■ **Work instruction**
From the Public Git Archive page, list every argument that borges indexer accepts, along with what each one does.

Public Git Archive 
Paper (accepted to MSR'18).
This dataset consists of two parts:
- Siva files with Git repositories.
- Index file in CSV format.
- pga - explore the dataset, or download its contents easily.
- multitool - compile the list of repositories and retrieve an existing dataset.
- borges-indexer - exports a CSV file with metadata from repositories fetched with Borges.
Listing and downloading
To see the full list of repositories in the dataset or download it, you will need to install
pga.
Simply install Go and then run go get github.com/src-d/datasets/PublicGitArchive/pga.
Then to list all of the repositories in the dataset, simply run:
pga list
If you'd rather get a detailed dump of the dataset (not including the file contents)
you can choose either pga list -f json or pga list -f csv.
To download the full dataset, execute:
pga get
Or if you want to download only those repositories containing at least a line of Java code:
pga get -l java
The pga command has -j/--workers argument which specifies the number of downloading threads to run, it defaults to 10.
For more information, check the pga documentation, or simply run pga -h.
Reproduction
Obtain the list of repositories to clone
The list must be a text file with one URL per line. The paper chooses
repositories on GitHub with ≥50 stars, which is equivalent to
the following commands which generate list.txt:
multitool discover -s stars.txt -r repos.txt.gz
multitool select -s stars.txt -r repos.txt.gz -m 50 > list.txt
Cloning repositories
You are going to need Borges and all it's
dependencies: RabbitMQ and PostgreSQL. The following commands are an artificial
simplified cloning scenario, please refer to Borges docs for the detailed manual.
In the first terminal execute
borges init
borges producer --source=file --file list.txt
In the second terminal execute
export CONFIG_ROOT_REPOSITORIES_DIR=/path/where/repositories/will/be/stored
borges consumer
Processing repositories
To process the downloaded repositories you will need borges-indexer tool included in this project, and run it querying the database populated in the previous step. This will generate a CSV with the extracted information of all those repositories.
Same environment variables as in borges can be used to configure the database access.
cd borges-indexer
make build
./borges-indexer -debug -logfile=borges-indexer.log
The arguments accepted by borges indexer are the following:
-debug: print more verbose logs that can be used for debugging purposes
-logfile=<LOGFILE PATH>: path to the file where logs will be written
-limit=N: max number of repositories to process (useful for batch processing)

■ **Dataset extract**
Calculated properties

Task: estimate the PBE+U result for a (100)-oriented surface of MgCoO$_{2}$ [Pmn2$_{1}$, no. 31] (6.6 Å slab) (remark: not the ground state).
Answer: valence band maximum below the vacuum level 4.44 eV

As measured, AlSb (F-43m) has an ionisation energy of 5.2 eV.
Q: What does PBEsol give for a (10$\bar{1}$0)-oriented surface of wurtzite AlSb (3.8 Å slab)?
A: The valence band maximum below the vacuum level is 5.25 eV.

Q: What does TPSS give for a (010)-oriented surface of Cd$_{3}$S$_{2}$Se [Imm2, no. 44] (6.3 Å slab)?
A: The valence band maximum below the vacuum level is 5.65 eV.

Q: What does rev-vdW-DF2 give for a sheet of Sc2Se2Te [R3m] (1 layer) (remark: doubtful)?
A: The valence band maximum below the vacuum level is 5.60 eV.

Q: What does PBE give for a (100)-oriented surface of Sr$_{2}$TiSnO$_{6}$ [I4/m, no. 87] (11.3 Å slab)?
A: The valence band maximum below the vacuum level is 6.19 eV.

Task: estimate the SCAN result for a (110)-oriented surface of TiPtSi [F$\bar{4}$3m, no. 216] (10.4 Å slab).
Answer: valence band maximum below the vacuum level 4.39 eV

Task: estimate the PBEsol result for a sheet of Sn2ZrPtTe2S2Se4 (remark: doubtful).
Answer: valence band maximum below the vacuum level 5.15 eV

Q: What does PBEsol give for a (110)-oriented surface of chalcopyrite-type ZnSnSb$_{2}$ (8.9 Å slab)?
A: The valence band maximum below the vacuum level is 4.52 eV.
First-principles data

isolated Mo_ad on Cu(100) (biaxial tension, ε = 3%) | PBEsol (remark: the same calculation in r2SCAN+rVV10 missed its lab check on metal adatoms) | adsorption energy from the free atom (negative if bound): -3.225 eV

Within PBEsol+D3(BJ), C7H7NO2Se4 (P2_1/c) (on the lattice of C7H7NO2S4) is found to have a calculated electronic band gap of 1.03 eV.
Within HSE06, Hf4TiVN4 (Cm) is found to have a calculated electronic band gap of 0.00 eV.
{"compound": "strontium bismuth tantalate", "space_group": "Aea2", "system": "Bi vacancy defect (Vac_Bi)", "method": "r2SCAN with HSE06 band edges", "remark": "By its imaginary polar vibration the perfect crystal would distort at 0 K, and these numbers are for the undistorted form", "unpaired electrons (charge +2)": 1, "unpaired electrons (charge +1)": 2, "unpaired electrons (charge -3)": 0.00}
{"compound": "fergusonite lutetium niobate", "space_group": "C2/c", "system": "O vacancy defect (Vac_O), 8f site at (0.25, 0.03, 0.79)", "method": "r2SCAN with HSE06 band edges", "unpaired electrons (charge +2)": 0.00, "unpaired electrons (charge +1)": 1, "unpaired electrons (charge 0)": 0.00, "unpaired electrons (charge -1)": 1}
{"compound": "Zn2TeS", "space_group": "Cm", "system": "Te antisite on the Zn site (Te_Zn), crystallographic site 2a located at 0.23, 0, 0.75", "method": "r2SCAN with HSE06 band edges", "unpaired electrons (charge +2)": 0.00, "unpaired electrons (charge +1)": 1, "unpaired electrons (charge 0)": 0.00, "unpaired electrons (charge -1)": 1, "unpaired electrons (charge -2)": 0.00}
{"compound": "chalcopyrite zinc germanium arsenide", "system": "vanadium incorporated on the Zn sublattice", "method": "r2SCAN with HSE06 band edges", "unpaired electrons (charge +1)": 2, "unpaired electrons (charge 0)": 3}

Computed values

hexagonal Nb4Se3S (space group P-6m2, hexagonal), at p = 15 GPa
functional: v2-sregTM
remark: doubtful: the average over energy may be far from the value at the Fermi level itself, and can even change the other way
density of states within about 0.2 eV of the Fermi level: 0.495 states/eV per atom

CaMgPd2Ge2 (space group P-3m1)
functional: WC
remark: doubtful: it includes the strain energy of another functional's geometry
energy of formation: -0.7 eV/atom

* * *

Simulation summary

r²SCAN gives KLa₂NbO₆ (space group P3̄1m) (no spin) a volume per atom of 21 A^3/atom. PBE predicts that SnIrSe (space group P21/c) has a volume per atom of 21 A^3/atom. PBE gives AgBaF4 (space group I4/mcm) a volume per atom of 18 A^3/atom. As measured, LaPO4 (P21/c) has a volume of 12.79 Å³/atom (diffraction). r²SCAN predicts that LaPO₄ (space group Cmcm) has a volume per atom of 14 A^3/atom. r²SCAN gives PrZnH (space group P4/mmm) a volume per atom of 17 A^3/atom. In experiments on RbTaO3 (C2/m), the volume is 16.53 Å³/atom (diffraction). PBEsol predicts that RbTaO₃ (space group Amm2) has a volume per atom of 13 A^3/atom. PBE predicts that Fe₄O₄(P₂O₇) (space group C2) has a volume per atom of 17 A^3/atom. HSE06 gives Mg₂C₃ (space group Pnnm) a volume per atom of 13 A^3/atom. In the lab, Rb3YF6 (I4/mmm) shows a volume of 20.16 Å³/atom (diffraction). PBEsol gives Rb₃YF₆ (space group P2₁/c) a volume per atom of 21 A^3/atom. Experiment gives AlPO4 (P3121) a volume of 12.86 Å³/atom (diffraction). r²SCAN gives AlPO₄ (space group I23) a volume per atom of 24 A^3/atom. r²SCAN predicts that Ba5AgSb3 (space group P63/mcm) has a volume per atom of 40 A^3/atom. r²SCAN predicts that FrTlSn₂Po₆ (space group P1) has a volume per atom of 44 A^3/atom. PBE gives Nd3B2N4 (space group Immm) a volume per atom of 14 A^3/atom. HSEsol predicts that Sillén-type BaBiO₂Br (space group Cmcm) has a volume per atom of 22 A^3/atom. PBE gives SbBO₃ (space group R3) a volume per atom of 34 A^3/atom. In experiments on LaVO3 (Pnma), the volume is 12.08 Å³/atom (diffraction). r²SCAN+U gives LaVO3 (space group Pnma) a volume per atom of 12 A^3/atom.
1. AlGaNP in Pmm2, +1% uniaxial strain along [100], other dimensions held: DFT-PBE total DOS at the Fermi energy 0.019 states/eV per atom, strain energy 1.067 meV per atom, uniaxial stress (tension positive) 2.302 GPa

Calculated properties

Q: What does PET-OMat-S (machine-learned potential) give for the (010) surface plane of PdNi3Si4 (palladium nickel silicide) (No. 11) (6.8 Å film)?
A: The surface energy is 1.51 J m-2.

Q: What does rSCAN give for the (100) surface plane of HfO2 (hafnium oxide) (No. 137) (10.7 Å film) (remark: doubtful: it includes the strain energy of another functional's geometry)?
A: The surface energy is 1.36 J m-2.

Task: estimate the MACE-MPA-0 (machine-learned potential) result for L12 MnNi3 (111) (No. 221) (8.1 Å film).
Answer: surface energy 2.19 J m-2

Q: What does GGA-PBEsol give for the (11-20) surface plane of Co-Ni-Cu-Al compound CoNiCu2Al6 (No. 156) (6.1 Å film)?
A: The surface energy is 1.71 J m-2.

...

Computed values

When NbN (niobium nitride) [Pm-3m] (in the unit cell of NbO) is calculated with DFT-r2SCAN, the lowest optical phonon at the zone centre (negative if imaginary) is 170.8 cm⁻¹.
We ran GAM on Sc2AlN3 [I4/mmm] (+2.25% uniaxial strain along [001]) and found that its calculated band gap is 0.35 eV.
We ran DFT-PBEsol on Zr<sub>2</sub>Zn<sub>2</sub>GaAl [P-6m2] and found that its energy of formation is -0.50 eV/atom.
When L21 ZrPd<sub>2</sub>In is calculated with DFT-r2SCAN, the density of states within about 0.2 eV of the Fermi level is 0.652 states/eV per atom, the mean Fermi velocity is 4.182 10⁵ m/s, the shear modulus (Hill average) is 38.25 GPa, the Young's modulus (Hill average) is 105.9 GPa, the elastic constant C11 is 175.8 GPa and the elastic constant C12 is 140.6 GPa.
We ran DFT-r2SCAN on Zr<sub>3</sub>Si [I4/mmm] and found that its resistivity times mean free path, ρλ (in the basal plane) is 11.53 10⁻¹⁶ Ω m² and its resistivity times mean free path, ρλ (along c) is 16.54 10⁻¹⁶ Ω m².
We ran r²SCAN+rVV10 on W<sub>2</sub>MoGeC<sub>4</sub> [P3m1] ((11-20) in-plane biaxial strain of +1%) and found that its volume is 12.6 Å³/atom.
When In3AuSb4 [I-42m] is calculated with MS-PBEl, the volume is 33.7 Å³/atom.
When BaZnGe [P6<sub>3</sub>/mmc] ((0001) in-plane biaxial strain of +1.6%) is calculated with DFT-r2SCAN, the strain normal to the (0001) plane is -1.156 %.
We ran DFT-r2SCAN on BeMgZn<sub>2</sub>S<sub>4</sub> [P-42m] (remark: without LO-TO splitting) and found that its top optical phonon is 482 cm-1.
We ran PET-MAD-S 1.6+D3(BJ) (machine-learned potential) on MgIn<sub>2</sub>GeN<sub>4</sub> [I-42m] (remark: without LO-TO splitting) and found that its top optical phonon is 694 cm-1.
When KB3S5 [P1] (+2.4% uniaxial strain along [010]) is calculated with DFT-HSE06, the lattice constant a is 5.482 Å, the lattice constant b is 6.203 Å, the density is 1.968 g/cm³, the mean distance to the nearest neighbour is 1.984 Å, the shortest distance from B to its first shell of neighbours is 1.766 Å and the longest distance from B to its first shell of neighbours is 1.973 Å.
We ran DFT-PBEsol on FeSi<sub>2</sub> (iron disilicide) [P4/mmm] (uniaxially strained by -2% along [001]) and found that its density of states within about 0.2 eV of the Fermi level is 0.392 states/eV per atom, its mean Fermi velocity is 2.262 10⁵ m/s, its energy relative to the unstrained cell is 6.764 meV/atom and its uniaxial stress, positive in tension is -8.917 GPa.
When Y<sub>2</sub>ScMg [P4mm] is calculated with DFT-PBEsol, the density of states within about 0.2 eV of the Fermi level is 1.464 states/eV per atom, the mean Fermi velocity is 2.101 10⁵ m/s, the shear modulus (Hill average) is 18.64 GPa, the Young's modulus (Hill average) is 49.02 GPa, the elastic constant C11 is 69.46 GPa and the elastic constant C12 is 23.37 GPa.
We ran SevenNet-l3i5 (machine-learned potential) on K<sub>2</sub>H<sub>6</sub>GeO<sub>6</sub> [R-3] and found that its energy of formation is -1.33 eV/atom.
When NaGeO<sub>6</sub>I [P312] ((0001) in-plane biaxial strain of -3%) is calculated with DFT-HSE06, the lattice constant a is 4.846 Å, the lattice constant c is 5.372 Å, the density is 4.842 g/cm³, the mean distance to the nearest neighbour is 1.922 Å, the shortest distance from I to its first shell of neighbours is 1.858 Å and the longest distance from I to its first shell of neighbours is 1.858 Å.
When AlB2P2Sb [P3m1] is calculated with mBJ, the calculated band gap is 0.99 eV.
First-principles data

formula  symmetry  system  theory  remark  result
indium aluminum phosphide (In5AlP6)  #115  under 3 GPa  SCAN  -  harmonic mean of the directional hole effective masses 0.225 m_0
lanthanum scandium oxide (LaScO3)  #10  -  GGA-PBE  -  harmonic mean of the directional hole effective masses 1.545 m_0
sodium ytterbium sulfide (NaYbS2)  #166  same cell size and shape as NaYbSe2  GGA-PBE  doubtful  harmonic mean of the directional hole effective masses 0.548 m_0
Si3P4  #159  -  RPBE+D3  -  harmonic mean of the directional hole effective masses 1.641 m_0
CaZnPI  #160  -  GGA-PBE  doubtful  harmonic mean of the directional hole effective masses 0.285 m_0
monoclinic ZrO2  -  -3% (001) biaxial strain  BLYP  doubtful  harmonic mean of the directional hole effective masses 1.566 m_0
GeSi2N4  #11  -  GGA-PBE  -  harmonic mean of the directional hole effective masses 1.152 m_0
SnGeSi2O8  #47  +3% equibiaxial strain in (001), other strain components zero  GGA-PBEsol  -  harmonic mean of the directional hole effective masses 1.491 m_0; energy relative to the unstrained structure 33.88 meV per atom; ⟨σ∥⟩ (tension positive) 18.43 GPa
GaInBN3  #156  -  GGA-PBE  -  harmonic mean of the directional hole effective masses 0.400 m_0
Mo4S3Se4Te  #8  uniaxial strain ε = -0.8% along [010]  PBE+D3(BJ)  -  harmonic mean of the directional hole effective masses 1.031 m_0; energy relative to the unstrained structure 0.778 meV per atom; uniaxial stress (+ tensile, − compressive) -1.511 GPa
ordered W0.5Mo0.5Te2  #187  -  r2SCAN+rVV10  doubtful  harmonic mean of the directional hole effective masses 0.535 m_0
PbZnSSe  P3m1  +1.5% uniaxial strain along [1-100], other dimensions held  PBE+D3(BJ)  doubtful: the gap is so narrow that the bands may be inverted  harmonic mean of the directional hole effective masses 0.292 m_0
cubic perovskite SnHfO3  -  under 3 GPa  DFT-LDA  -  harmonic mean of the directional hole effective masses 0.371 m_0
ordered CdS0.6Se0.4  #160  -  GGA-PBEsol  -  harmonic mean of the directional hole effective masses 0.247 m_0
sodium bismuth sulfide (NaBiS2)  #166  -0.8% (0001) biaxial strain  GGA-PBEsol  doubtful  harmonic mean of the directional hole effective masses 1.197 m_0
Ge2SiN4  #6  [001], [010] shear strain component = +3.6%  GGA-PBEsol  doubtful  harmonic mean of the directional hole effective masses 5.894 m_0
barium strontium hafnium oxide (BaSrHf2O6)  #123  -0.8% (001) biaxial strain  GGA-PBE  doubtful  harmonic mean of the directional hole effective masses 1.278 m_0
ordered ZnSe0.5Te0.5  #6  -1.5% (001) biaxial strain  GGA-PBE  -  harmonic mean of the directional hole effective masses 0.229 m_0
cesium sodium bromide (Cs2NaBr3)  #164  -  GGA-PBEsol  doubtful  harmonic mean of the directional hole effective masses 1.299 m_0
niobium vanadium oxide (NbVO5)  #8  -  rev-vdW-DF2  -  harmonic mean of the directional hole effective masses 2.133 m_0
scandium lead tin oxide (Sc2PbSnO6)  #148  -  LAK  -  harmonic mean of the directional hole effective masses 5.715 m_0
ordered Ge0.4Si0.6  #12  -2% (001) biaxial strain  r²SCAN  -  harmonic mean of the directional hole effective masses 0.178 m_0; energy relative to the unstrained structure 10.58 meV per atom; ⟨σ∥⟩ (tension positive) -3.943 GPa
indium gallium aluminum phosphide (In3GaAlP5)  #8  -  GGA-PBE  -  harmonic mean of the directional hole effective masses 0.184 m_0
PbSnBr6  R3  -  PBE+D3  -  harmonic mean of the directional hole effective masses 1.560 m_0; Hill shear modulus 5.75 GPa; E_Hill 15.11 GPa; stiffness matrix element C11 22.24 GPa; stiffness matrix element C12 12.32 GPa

■ **Finished exercise**
- -debug: print more verbose logs that can be used for debugging purposes
- -logfile=<LOGFILE PATH>: path to the file where logs will be written
- -limit=N: max number of repositories to process (useful for batch processing)